Re: [PATCH 1/2] KVM: x86: Synthesize at most one PMI per VM-exit

Like Xu <like.xu.linux@xxxxxxxxx> · Mon, 25 Sep 2023 15:33:51 +0800

On 23/9/2023 3:21 am, Sean Christopherson wrote:
On Fri, Sep 22, 2023, Jim Mattson wrote:
On Fri, Sep 22, 2023 at 11:46 AM Sean Christopherson <seanjc@xxxxxxxxxx> wrote:

On Fri, Sep 01, 2023, Jim Mattson wrote:
When the irq_work callback, kvm_pmi_trigger_fn(), is invoked during a
VM-exit that also invokes __kvm_perf_overflow() as a result of
instruction emulation, kvm_pmu_deliver_pmi() will be called twice
before the next VM-entry.

That shouldn't be a problem. The local APIC is supposed to
automatically set the mask flag in LVTPC when it handles a PMI, so the
second PMI should be inhibited. However, KVM's local APIC emulation
fails to set the mask flag in LVTPC when it handles a PMI, so two PMIs
are delivered via the local APIC. In the common case, where LVTPC is
configured to deliver an NMI, the first NMI is vectored through the
guest IDT, and the second one is held pending. When the NMI handler
returns, the second NMI is vectored through the IDT. For Linux guests,
this results in the "dazed and confused" spurious NMI message.

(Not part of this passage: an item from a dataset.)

Computed values

r2SCAN predicts that Li9Sb2As (Immm) (remark: doubtful) has a mean electronic relative permittivity of 8.320 and a long-wavelength refractive index (mean over directions) of 2.884. r2SCAN predicts that Ti-site Sn (Sn_Ti) in calcium titanium oxide CaTi2O4 (Cmcm, #63) (1 out of 12) has a lattice constant a of 3.093 Å, a lattice constant b of 9.788 Å, a lattice constant c of 10.19 Å, a mean distance from the doped site to its 6 nearest neighbours of 2.303 Å and a change in volume per atom of 3.208 %. OFR2 predicts that the (100) surface of TiMoCu (P4/nmm) (7.8 Å film) (remark: doubtful: it includes the strain energy of another functional's geometry) has a surface energy of 2.72 J/m2. vdW-DF2 gives a (1 1 0)-oriented surface of La5Ag3 intermetallic (P4/mmm, #123) (13.3 Å thick film) a work function of 2.38 eV. PBEsol predicts that MgLaNi2As2 (P-3m1) has an energy of formation of -0.81 eV/atom. r2SCAN predicts that a neutral La-site vacancy (V_La) (next to 1 Cu and 1 O) in lanthanum copper oxide La4Cu2O (I4/mmm, #139) (35-atom supercell, elemental reference states) has a defect formation energy of 1.98 eV. BEEF-vdW gives a (0 0 1)-oriented surface of radium silver tin selenide RaAg2SnSe4 (I222, #23) (8.5 Å thick film) (remark: doubtful: it includes the strain energy of another functional's geometry) a surface energy of 0.25 J/m2. HSE06 predicts that a (0 1 0)-oriented surface of InGaS2Se (Cm, #8) (3.8 Å thick film) has an electron affinity of 3.48 eV. PBEsol predicts that a (0 1 0)-oriented surface of LaVOSe2 (C2/m, #12) (7.8 Å thick film) has a density of states within about 0.2 eV of the Fermi level of 0.440 states/eV per atom, a spin polarisation near the Fermi level of 97.95 % and a largest spin moment on one atom of 1.880 μB. PET-OMAD-S (machine-learned potential) predicts that La2CuSi2 (C2/m) has a bulk modulus of 74 GPa. r2SCAN gives a neutral Te vacancy (site 1 of 2) in Sc6PTe3Se2 (C2/m) (36-atom cell) a mean outward shift of the defect site's first shell of neighbours of -0.015 Å and a largest shift of a host atom of 0.049 Å. PET-MAD-S 1.6 (machine-learned potential) predicts that a neutral Hf self-interstitial (Hf_i) in Sc2Hf2Zr intermetallic (R-3m, #166) (35-atom supercell, elemental reference states) (remark: doubtful: a label or description may not fit the structure that was computed) has a defect formation energy of 2.80 eV. r2SCAN gives Au substituting for Ga in chalcopyrite CuGaTe2 (I-42d) (1 in 8) a substitution energy of 1.18 eV. rev-vdW-DF2 predicts that a neutral Te-site vacancy (V_Te) (site 2 of 3) in W2Mo2S5Te3 (Pm, #6) (24-atom supercell, elemental reference states) (remark: doubtful: it includes the strain energy of another functional's geometry) has a defect formation energy of 2.44 eV. HSE06 predicts that Bi substituting for Se (site 1 of 4) in Zn3Al2Se6 (R3) (1 in 24) (remark: doubtful: the run may have ended in a false, metastable or unconverged electronic or spin state) has a calculated widest gap near the Fermi level of 1.835 eV and a calculated gap between filled and empty levels of 0.000 eV. r2SCAN gives a (10-10)-oriented film of tantalum chromium aluminum carbide TaCrAlC (≈8-Å-thick layer, indices in the ordered crystal's lattice basis) a density of states within about 0.2 eV of the Fermi level of 0.563 states/eV per atom, a spin polarisation near the Fermi level of 9.15 % and a largest spin moment on one atom of 2.910 μB.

Though the obvious fix is to set the mask flag in LVTPC when handling
a PMI, KVM's logic around synthesizing a PMI is unnecessarily
convoluted.

To address Like's question about whether not this is necessary, I think we should
rephrase this to explicitly state this is a bug irrespective of the whole LVTPC
masking thing.

And I think it makes sense to swap the order of the two patches.  The LVTPC masking
fix is a clearcut architectural violation.  This is a bit more of a grey area,
though still blatantly buggy.

The reason I ordered the patches as I did is that when this patch
comes first, it actually fixes the problem that was introduced in
commit 9cd803d496e7 ("KVM: x86: Update vPMCs when retiring
instructions"). If this patch comes second, it's less clear that it
fixes a bug, since the other patch renders this one essentially moot.

Yeah, but as Like pointed out, the way the changelog is worded just raises the
question of why this change is necessary.

I think we should tag them both for stable.  They're both bug fixes, regardless
of the ordering.

In the semantics of "at most one PMI per VM exit", what if the PMI-caused
vm-exit itself triggers a guest counter overflow and triggers vPMI (for
example, at this time the L1 guest is counting the number of vm-exit events
from the L2 guest), will the latter interrupt be swallowed by L0 KVM ? What
is the correct expectation ? It may be different on Intel and AMD.